Valerie Green has gone on a journey to Victoria’s past – to a time, she writes, “when snobbery was rife, and when wealth, education, the right connections and an added touch of charm dictated one’s place in high society.”
But if her knowledge of the area and its pioneers were first-hand, she’d be sure of one thing.
She would have much rather lived “above stairs.”
Green, author and former Saanich News columnist, has revisited high society in Above Stairs: Social Life in Upper-Class Victoria 1843-1918.
“I just love history and I wanted to do an upstairs-downstairs version of life in Victoria,” said Green from her home library, where she writes in the company of her maltipoo cross, Rupert.
The work about the city’s upstairs scene was originally released in 1995 by Sono Nis Press.
Five years later Green wrote Upstarts and Outcasts: Victoria’s Not-So-Proper-Past, an homage to those serving the rich and living “below stairs.”
In light of reader demand, and backed by publisher TouchWood Editions, Green has updated and rereleased Above Stairs with new material, including additional photos and added introductions to each of the eight families profiled in the book.
Each chapter now begins with vignettes set in factual situations, but written creatively from Green’s interpretation of her research.
“It was a long, long process, but rewarding,” she said. “It’s interesting that there’s still interest in the book 15 years later.”
Many of the descendants of the featured families have passed away in recent years.

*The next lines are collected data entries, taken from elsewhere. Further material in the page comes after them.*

Computed values

AlInO3 in R3c, (11-20) surface, 7.7 Å film
functional: r2SCAN
avg. NN distance rNN: 1.900 Å
slab thickness d between the centres of the outermost atoms: 6.982 Å
minimum distance between any two atoms: 1.795 Å

2H-WTe2 in P63/mmc, sheet, 3 layers
functional: rev-vdW-DF2
avg. NN distance rNN: 2.736 Å
thickness t measured between outermost atomic centres: 17.73 Å
average interlayer distance d: 7.045 Å

VGaC₂ in P6₃mc, hexagonal, (112̄0) face, film thickness 8.2 Å
functional: PBEsol
avg. NN distance rNN: 1.893 Å
slab thickness d between the centres of the outermost atoms: 6.839 Å
minimum distance between any two atoms: 1.805 Å

Mg3ZnO4 in P3m1, (11-20) surface, 8.0 Å film
functional: LDA
avg. NN distance rNN: 1.909 Å
slab thickness d between the centres of the outermost atoms: 6.420 Å
minimum distance between any two atoms: 1.844 Å

NiFeB₂ in P2₁/m, monoclinic, (010) face, film thickness 9.0 Å
functional: PBEsol
remark: doubtful
avg. NN distance rNN: 1.924 Å
slab thickness d between the centres of the outermost atoms: 7.451 Å
minimum distance between any two atoms: 1.759 Å

RbLi4La in P6/mmm, (11-20) surface, 7.8 Å film
functional: PBEsol
avg. NN distance rNN: 3.189 Å
slab thickness d between the centres of the outermost atoms: 6.166 Å
minimum distance between any two atoms: 2.898 Å

TaS2 in R-3m, sheet, 1 layer
functional: PBE+D3(BJ)
avg. NN distance rNN: 2.471 Å
thickness t measured between outermost atomic centres: 3.083 Å
lattice constant a: 3.344 Å

rutile GeO₂ in P4₂/mnm, tetragonal, (100) face, film thickness 13.3 Å
functional: PBEsol
avg. NN distance rNN: 1.872 Å
slab thickness d between the centres of the outermost atoms: 13.07 Å
minimum distance between any two atoms: 1.833 Å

Others, such as the Creases and the Pembertons, remain prominent in the Capital Region.
While Green’s interest in the past is not limited by any means, the history of the O’Reilly family and their home, Point Ellice House, is of particular interest to her.

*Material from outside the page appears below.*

formula  system  method  remark  Arrhenius parameter Ea for the rate constant from the adsorbed state at 250 °C [eV]  log10 of the prefactor of the reaction from the adsorbed state in s⁻¹ at 250 °C  decadic logarithm of the rate coefficient in s⁻¹ for reaction out of the adsorbed state at 250 °C  log10 of the reaction probability at 250 °C
a-SiO2 with an OH site density of 4.1 sites/nm²  reaction O-H* + Hf(MeCp)2Me(OMe) → O-Hf(MeCp)2Me* + MeOH (Hf(MeCp)2Me(OMe) = methoxo(methyl)bis(methylcyclopentadienyl)hafnium) at a full inhibitor layer of (dimethylamino)trimethylsilane (bound by SiMe3(NMe2) + H* → SiC3H9* + C2H7N; 2.8 per nm²), 1.45 nm² surface unit cell, gas-phase pressure of 10 Pa  transition-state theory on r²SCAN+rVV10  not checked against measurements; a higher saddle may lie on the way; one patch of a glass that a learned potential made; the slab has a lower form; with estimated vibrations  3.11  10.1  -19.9  -32.9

“I was always intrigued by Kathleen O’Reilly because she never married and she was a beautiful woman with lots of boyfriends and lots of suitors, but she remained unmarried until she died in that house in her ‘70s.”
Green also delves into the history of the Rithets, including one-time mayor of Victoria Robert Rithet. He bred race horses on a parcel of land owned by his family. This area would later be named Broadmead in honour of one of Rithet’s star steeds.
Althoug many of her readers assume she has the answer to every historical question about Victoria, Green suggests that anyone interested in the past can learn about it at the archives.
“It is rather like being a detective, tracing things back,” she said. “When a piece falls into place it’s a good feeling. Like a jigsaw puzzle.”
Above Stairs is available at Bolen Books, Munro’s Books, Cadboro Bay Book Co. and Tanner’s Books.
This month, Green also releases Mysterious British Columbia: Myths, Murders, Mysteries and Legends, a look at some of the province’s most curious tales (including the elusive cadborosaurus), available now through Chapters-Indigo and coming soon to local book stores.
Green is penning Vanished! – The Michael Dunahee story, to be released in 2012.
The story of Dunahee’s 1991 abduction is being done with the full co-operation of the Dunahee family, police and Child Find B.C.